Opening protection for flood level

I am doing a wind mitigation on a house that has the second and third floors hurricane protected but the bottom floor which is below the flood level has no opening protection. the upper floor hurricane protection is extremely well installed and clean which makes me wonder if the ground floor is not required because it is below the flood level and not outfitted for residential living. it is basically all storage space and garage. does the ground floor need opening protection?

Mike,
If the bottom floor windows blew in and allowed pressure and rain ect.in, would it affect the upper floors?
My guess is the bottom floor openings should be protected.

Sure I am thinking the same thing but I’m trying to get a definitive answer. why would a multi million dollar house carefully put on an amazing shuttering system and leave the ground floor completely unprotected. it does not seem to make sense. The installer would have had an easy sell to tell them then need the ground floor to get OP credit.

I wonder if the floor being flood plane has an effect?

If the ground floor has “Blowout Walls”, those DO NOT need to be protected…the garage doors are excluded too. Just a note: Sometimes the ground floor entry door to these stilt homes is open to the living space, and in that case, the door needs to be protected.

Oh… Multi-million, with shutters… Newer construction?

Brad, would you have to verify blow-out walls via permit,
or is there a way of verifying at the site?

I have a similar situation. An enclosed porch which is under the home’s attached shingle roof. The exterior of the porch does not have protection but shutters are present for the inner windows and doors that cover the living space. The form specifies “the weakest form of wind borne debris protection installed on the structure”, not the living space. But I see many guys check off if the living space is protected. Isn’t the concern that if the porch were to have a broken window the roof would be taken off? Curious of any thoughts on this situation?

You beat me to the punchline. Mike this is important when you run into these types of houses.

We referred to them as “Breakaway Walls” in the insurance inspection field.

If it is seaward of the 1987 CCCL (Coastal Construction Control Line) then it is break-a-way construction. The structural beams are elevated above a designated elevation, and everything below it is breakaway - walls, slab etc. —The construction may look the same as the rest of the house, but technically it is not living area and is expendable during storm surge.

You’re right. I was using my old carpenter lingo…:smiley:

The walls are not breakaway. While I’m not familiar with breakaway walls, these are brick.

The upper floors have elaborate shutter / tarping all impact complaint. The lower floor has unprotected glazed doors. If I count the lower level as living space (it is not, it is on a flood plane) then they can’t get the glazing credit. The can’t get the non-glazed credit because the door leading up to the house doesn’t have a sticker but appears to be impact.
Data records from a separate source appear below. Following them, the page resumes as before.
Calculated properties

Task: estimate the HSE06 on r2SCAN geometries result for the 12 Ga atoms in amorphous multicomponent oxide with In, Ga and Zn cations in a mole ratio of 3:1:2 (pristine structure from quench run 3) (remark: such values missed their lab check; a learned potential made the glass).
Answer: mean size of the quadrupole coupling C_Q of ⁷¹Ga (over all) 13.0 MHz and mean size of the quadrupole coupling C_Q of ⁷¹Ga (over the 10 bonded to 4 O) 13.1 MHz

Q: What does r2SCAN+rVV10 give for Bi in place of Ba at the 180° domain wall on (100) in tetragonal BaTiO3 (with a and b clamped to SrTiO3, charge +1, defect at (0, 0, 0) of the non-polar parent's cell, one defect per 65 Å² of wall) (remark: not checked against measurements; the defect partly reverses its neighbours; uncorrected for its images' field, which can attract the wall)?
A: The binding energy to the wall (positive if they attract) is 0.000 eV and the size of its energy difference between the two domains is 0.000 eV.

Q: What does r2SCAN on r2SCAN+rVV10 geometries give for V_O at a (10-10) 180° domain wall in wurtzite ZnO (IDB* zigzag wall, q = 0, 101 Å² of wall per defect, wall kept planar as it moves) (remark: not checked against measurements)?
A: The barrier for the wall to step through the defect (easier direction) is 1.396 eV, the barrier for the wall to step through the defect (harder direction) is 1.425 eV, the highest overall climb for the wall to pass the defect (easier direction) is 1.568 eV, the highest overall climb for the wall to pass the defect (harder direction) is 1.568 eV and the barrier for the same area of wall without the defect is 1.477 eV.

Q: What does PBE0-D3(BJ)//ωB97X-D3(BJ) give for electron-induced heterolytic cleavage of an isolated CF2ICF2I molecule into CF2I⁺ and CF2I⁻ ions (parent molecule: tetrafluoro-1,2-diiodoethane) (remark: not checked against measurements)?
A: The thermochemical threshold energy at 0 K is 9.29 eV.

Task: estimate the HSE06 + Boltzmann transport with a constant mean free path result for hexagonal Zr5Sb3S (P63/mcm, No. 193) (r2SCAN-relaxed structure) (remark: the same calculation in r2SCAN missed its lab check; so anisotropic that a polycrystal's value can lie far from the mean).
Answer: apparent carrier density from the size of the mean Hall coefficient at 295 K 0.742 ×10²² cm⁻³ and Hall mobility at 295 K per nm of mean free path 3.32 cm²/(V s)

Q: What does PBEsol on HSE06 geometries give for a carbon atom occupying an oxygen lattice site in monoclinic ZrO2 (P21/c, No. 14) (charge -1, spin 1/2, on the O site with 4 Zr at a mean 2.21 Å, about C1 symmetry, nucleus: Zr with 6 O at 2.05 to 2.31 Å and 1 C at 2.28 Å, 2.28 Å from the atom with the most spin) (remark: this charge is never the stable one; the isotropic part is numerically unsure by about 3 MHz; the isotropic part lacks core polarization)?
A: The isotropic ⁹¹Zr hyperfine coupling a is -64.4 MHz.

Task: estimate the transition-state theory with Eckart tunneling on r2SCAN-D4//ωB97X-D3(BJ) result for the gas-phase ligand exchange Ir(acac)(CO)2 + SiH(CH3)3 → IrH(CO)2 + Si(CH3)3(OC(CH3)(CHC(CH3)(O))) (acac: acetylacetonate) (remark: not checked against measurements).
Answer: log10 of the rate constant in cm³ molecule⁻¹ s⁻¹ (100 °C, high-pressure limit) -29.7, log10 of the rate constant in cm³ molecule⁻¹ s⁻¹ (200 °C, high-pressure limit) -26.7, log10 of the rate constant in cm³ molecule⁻¹ s⁻¹ (300 °C, high-pressure limit) -24.7 and log10 of the rate constant in cm³ molecule⁻¹ s⁻¹ (400 °C, high-pressure limit) -23.3

Q: What does r2SCAN+rVV10 give for cerium-doped tetragonal-phase ZrO2 (P42/nmc), doping level 12.5% of cation sites (epitaxial constraint: polar phase (001), biaxial strain +2%, orientation of lowest energy for this phase, 1 SQS, Zr28Ce4O64) (remark: the tetragonal cell is distorted, and is tetragonal only on average)?
A: The effective coordination number of Ce is 6.6, the mean bond length of Ce is 2.266 Å, the effective coordination number of Zr is 6.4, the mean bond length of Zr is 2.140 Å, the effective coordination number of O is 3.3 and the mean bond length of O is 2.154 Å.

Q: What does ωB97M-V/SMD//B3LYP-D4 give for the breaking of the Si-O bond in a cluster model of SiO2, Si(OSiH3)2(OH)-OSiH3, by H3PO4 with H3O⁺ participation in the aqueous phase (explicit solvation by 3 extra waters, 1 molar etchant in preassociated form, associative channel) (remark: this method missed its lab check)?
A: The gas-phase electronic part of the Gibbs energy barrier at 25 °C is -45.6 kJ/mol, the continuum solvation part of the Gibbs energy barrier at 25 °C is 40.8 kJ/mol, the zero-point part of the Gibbs energy barrier at 25 °C is 7.9 kJ/mol, the thermal enthalpy part of the Gibbs energy barrier at 25 °C is -5.6 kJ/mol and the entropic (-TΔS) part of the Gibbs energy barrier at 25 °C is 73.1 kJ/mol.

Q: What does rev-vdW-DF2 give for AlBr adsorbed on Mo(110) (remark: this method missed its lab check; some starts fell apart, so it may be short-lived)?
A: The adsorption energy (negative if bound) is -2.73 eV and the formation energy (against Al(s), HBr(g) and H2(g)) is -2.35 eV.

Task: estimate the r2SCAN-D4/SMD//B3LYP-D4 result for Ge–O scission in SiGe oxide by F⁻(aq) (cluster model: Ge(OH)2F-OSiH3) (3 extra explicit H2O, [etchant] = 1 M, associative pathway) (remark: this method missed its lab check).
Answer: Gibbs energy of the reactant complex relative to the separated reactants (25 °C) 1.6 kJ/mol, Gibbs energy of the first transition state relative to the separated reactants (Ge-F forms, 25 °C) 13.6 kJ/mol, Gibbs energy of the first intermediate relative to the separated reactants (adduct, 25 °C) -30.2 kJ/mol, Gibbs energy of the second transition state relative to the separated reactants (Ge-O forms, 25 °C) -6.1 kJ/mol, Gibbs energy of the second intermediate relative to the separated reactants (adduct, 25 °C) -13.2 kJ/mol and Gibbs energy of the third transition state relative to the separated reactants (2 H transfers, 25 °C) 12.0 kJ/mol

Task: estimate the a mean-field microkinetic model on RPBE//rev-vdW-DF2 (worse than guessing on published processes) result for thermal Ni2Si ALD with the precursor Ni(PF3)4 followed by the co-reactant SiH3N(CH3)2 on nickel-terminated δ-phase Ni2Si(100) (lattice constants b < a < c) (doses: 10 Pa for 2 s then 100 Pa for 10 s, with 5 s purges) (remark: this model missed its lab check; growth from the precursor alone may be false; saturation is unsure, as dense layers rebuild the surface; no growth of Ni2Si; that may be false, as this functional puts deposition too far uphill).
Answer: net Ni growth per cycle (400 °C) 0.00 atoms/nm² and net Si growth per cycle (400 °C) 0.00 atoms/nm²

Q: What does HSE06 on r2SCAN geometries give for an O atom (bonded to 2 In and 1 Ga; 3.37 Å from the defect) at an O vacancy holding one H (charge -1; as H on metal; the missing O was bonded to 2 In and 1 Zn; nearest metals In at 1.4 Å, In at 2.4 Å, Zn at 2.6 Å, Ga at 3.1 Å and In at 3.7 Å) in low-density amorphous structure of InGaZnO4 at 4.75 grams per cubic centimetre (remark: such values missed their lab check; a learned potential made the glass; metals trap two of the electrons, and in HSE06 such forms are almost never as stable as charge +1)?
A: The quadrupole coupling C_Q of ¹⁷O is 5.30 MHz.

Q: What does DD-RSH-CAM give for interstitial P in In3AlAs4 (P-43m) (an ordered alloy) (remark: a lower state may be missing; spin-orbit coupling matters here, and is left out; this method missed its lab check)?
A: The transition level above valence band (+1/0) is 0.87 eV and the transition level below conduction band (+1/0) is 0.29 eV.

Task: estimate the rev-vdW-DF2//PBE0-D3(BJ) result for the gas-phase reaction Al(N(CH3)2)2I → Al(N(CH3)2)I + N(CH3)2 (remark: not checked against measurements).
Answer: reaction enthalpy at 298 K 344.1 kJ/mol

Task: estimate the DFT-r2SCAN result for a phosphorus atom occupying a nitrogen lattice site neighboring a phosphorus atom occupying a nitrogen lattice site in GaN (charge 0, atom: Ga with 2 N at 1.91 to 1.92 Å and 2 P at 2.20 Å, 2.2 Å from the defect).
Answer: Bader charge of Ga (ground state) 1.24 e and change in the Bader charge of Ga (from the perfect crystal) -0.37 e

Q: What does B2GP-PLYP-D3(BJ)//ωB97X-D3(BJ) give for the gas-phase dissociative electron attachment e⁻ + W(CO)4(NCMe) → W(CO)4⁻ + MeCN (NCMe: acetonitrile) (remark: not checked against measurements)?
A: The thermochemical threshold energy at 0 K is -0.26 eV.

Task: estimate the DFT-HSE06 result for a molybdenum interstitial in monoclinic HfO2 (P21/c, No. 14) (charge -3, spin 1/2, about C1 symmetry, nucleus: Hf with 7 O at 2.10 to 2.28 Å and 1 Mo at 2.55 Å, 2.55 Å from the atom with the most spin) (remark: hardly checked against measurements for such a metal; this charge is never the stable one; the orbital term is left out, and may be large; the isotropic part lacks core polarization).
Answer: principal ¹⁷⁷Hf hyperfine value (smallest in size) 31.4 MHz, principal ¹⁷⁷Hf hyperfine value (middle in size) 38.1 MHz and principal ¹⁷⁷Hf hyperfine value (largest in size) 53.6 MHz

Q: What does r2SCAN molecular dynamics give for the recoil ejection of F from the surface of F-modified TiN(100) (1.4 F nm⁻² added to the bare surface) (0.71 nm² slab at 0 K, outermost F with 1 bond to substrate Ti, launched at 6.416 eV along the outward normal, single run) (remark: the fragment may still share charge with the slab where its flight was stopped)?
A: The gain in potential energy (at 6.9 fs) is 1.17 eV, the gain in potential energy (at 14.78 fs) is 2.50 eV, the gain in potential energy (at 22.28 fs) is 3.31 eV, the gain in potential energy (at 32.41 fs) is 3.93 eV and the gain in potential energy (at 43.48 fs) is 4.14 eV.

Task: estimate the ωB97M-V//ωB97X-D3(BJ) result for the gas-phase reaction TiCl4 + C6H5OH → Ti(OC6H5)Cl3 + HCl (second reactant: a molecular model of a phenolic hydroxyl; surface modeled: an oxidised carbon mask, or a resist) (remark: not checked against measurements).
Answer: activation enthalpy at 298 K (from separated reactants, singlet path) 32.5 kJ/mol

Q: What does transition-state theory on r2SCAN+rVV10 give for the reaction aniline → C6H6N* + H* (by C-H scission) on bare Cu(111) (0.88 nm² cell, gas at 10 Pa) (remark: this method missed its lab check on sticking probabilities; with estimated vibrations)?
A: The log10 of the prefactor of the reaction from the adsorbed state in s⁻¹ (250 °C) is 12.7 and the log10 of the rate constant of the reaction from the adsorbed state in s⁻¹ (250 °C) is -0.1.

Q: What does transition-state theory on PBEsol with r2SCAN+rVV10's prefactor give for a Ru adatom on Ta(100) (remark: the same calculation in r2SCAN+rVV10 missed its lab check on barriers; the prefactor is assumed, and may be tenfold off)?
A: The rate per path of exchange with a surface atom (25 °C) is 1.6e-25 s⁻¹, the rate per path of exchange with a surface atom (100 °C) is 4.9e-18 s⁻¹, the rate per path of exchange with a surface atom (250 °C) is 1.7e-09 s⁻¹ and the rate per path of exchange with a surface atom (400 °C) is 9.5e-05 s⁻¹.

Task: estimate the rev-vdW-DF2//r2SCAN+rVV10 result for H2 adsorbed on a full inhibitor layer of hexamethyldisilazane (bound by SiMe3(NHSiMe3) + H* → SiC3H9* + SiC3H11N; 2.7 per nm²) on a-Al2O3 with a surface OH coverage of 7.2 per nm² (A = 1.11 nm² per cell) (remark: r2SCAN+rVV10 missed its lab check on layers' densities and losses; one patch of a glass that a learned potential made; the slab has a lower form).
Answer: molecular adsorption energy (negative if bound) -0.05 eV

Task: estimate the r2SCAN+rVV10//rev-vdW-DF2 result for RuO(tmm) adsorbed on Ru(10-15) (tmm: trimethylenemethane) (remark: the same calculation in rev-vdW-DF2 missed its lab check).
Answer: formation energy (against Ru(s), CH4(g), H2O(g) and H2(g)) 1.74 eV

I’m leaning towards A on glazed and A3 on non-glazed. Thoughts?

Maybe you should post some photos of the ground floor walls. Breakaway walls can be deceiving. If the ground floor is parking and storage, most likely you will have breakaway walls - post and beam construction.

Break a way walls can be masonry block — just no rebar. They are usually in sections of 10’-12’ with cold joints. I used to design and permit these structures through the DEP (& DNR). Concrete slabs are saw cut 3’ on center so that they break up when undermined by waves. The whole theory behind this is so that the structure does not resist the storm surge and waves. They do not want the structure to block the wave action because if it did, the waves would be diverted laterally and harm adjacent structures.

Some views of the ground floor

I see flood vents in that wall, so breakaway walls may not have been required, but the windows and doors may have been designed to breakaway in a flood. I see your dilemma now. It most likely was built under what used to be “partially enclosed” design parameters. Best to ask your local AHJ about the required protection on the ground floor. If not required, then note that on the 1802.